The Associated Press has insisted that the FBI never again impersonate a journalist.

In 2007, the FBI investigated anonymous terrorist threats to a high school in Seattle — and in order to do so, an FBI agent impersonated an AP reporter, according to The Washington Post.  

The FBI argued that it was acting “responsibly and legally” under the guidelines in place at the time, and in “rare” cases, would still be appropriate today, AP reported.

The case has drawn attention from journalists across the country. A total of 25 news organizations, along with the Reporters Committee for Freedom of the Press, sent a letter to U.S. Attorney General Eric H. Holder Jr. and FBI Director James B. Comey Jr. asking for more information on the case.

Was it ethical for the FBI to pose as a reporter? Here’s how various news organizations have responded:

Washington Post: 

“What was wrong about the Seattle operation was the potential damage to the credibility of the Associated Press by the creation of a false news account by the government and by the impersonation of a reporter. The technique threatens to undermine all reporters — not just those from the AP — who seek information from sources and represent themselves truthfully as independent journalists.”

Associated Press: 

[Associated Press CEO Gary] Pruitt said AP’s “legacy of objectivity, truth, accuracy and integrity” has been degraded.

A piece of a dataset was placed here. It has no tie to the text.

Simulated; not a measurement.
{"title": "Selective deposition: binding and first reactions of RuO₄ [ruthenium tetroxide] on β-Si₃N₄(0001) with 6.0 Si–H and 6.0 NH per nm²", "notation": "A star marks what is bound to the surface. ·H marks a molecule or ligand that has taken up a hydrogen.", "series": [{"series": "Selective deposition: RuO₄ [ruthenium tetroxide] on each surface", "what_changes": "the surface"}, {"series": "Selective deposition: each precursor on β-Si₃N₄(0001) with 6.0 Si–H and 6.0 NH per nm²", "what_changes": "the precursor"}], "method": {"slab": "The slab was cut from the bulk crystal, with five atomic planes. Its lowest layers are held at the bulk's places, and their cut bonds are capped with H. Its top was annealed with the learned potential PET-MAD-S 1.6, and r²SCAN+rVV10 then chose among several forms. For this record DFT relaxed all but the 60 held atoms of the slab's 141 (Si₄₅N₆₀H₃₆), in a periodic cell of 13.16 by 13.16 Å at 120° (1.50 nm²) that is 25 Å high.", "dft": "Plane-wave PAW DFT, with a cutoff of 540 eV (around which the plane waves fade out), the Γ point alone, Gaussian smearing of 0.01 eV and a dipole correction. Each gas is one molecule in a box, at the same cutoff. Structures were converged on r²SCAN+rVV10's own forces, to 0.03 eV/Å unless a doubt says otherwise, by our optimiser, in which a learned potential only chooses the next point. Each energy is then a single point with a search for lower electronic states, magnetic ones included. The values in HSE06-D3(BJ), optB88-vdW and rev-vdW-DF2 are such single points on r²SCAN+rVV10's structures, and not those methods' own minima or saddles. ωB97M-V was run only where r²SCAN+rVV10 gives the slab a gap of over 1.2 eV in all the states concerned.", "search_for_poses": "Poses of the whole molecule were proposed by the learned potential PET-MAD-S 1.6.0 and another learned potential, from 208 starts and by brief heating. DFT relaxed 7 of the lowest. The bound state is the lowest that stayed whole, of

‘In stealing our identity, the FBI tarnishes that reputation, belittles the value of the free press rights enshrined in our Constitution and endangers AP journalists and other newsgatherers around the world,” Pruitt wrote in a letter to Holder and Comey. ‘This deception corrodes the most fundamental tenet of a free press — our independence from government control and corollary responsibility to hold government accountable.'”

Reuters: 

“Whenever police officers masquerade as journalists, they introduce doubt into the public’s mind about whether the next person purporting to be a journalist is actually a police officer or the stories in the news are really bait set by police. It won’t take too many acts of imposture like the FBI’s in Seattle before the credibility of the press and the willingness of news sources to speak to reporters begins to fall, plugging the flow of information that nourishes a free society. Impersonators also expose genuine journalists to unnecessary physical dangers when violent sources have reason to think the nosy parkers asking them questions aren’t reporters, but cops. Impersonation can also boomerang on police: If a violent source unmasks a fake reporter as a cop, he might retaliate in his fury.”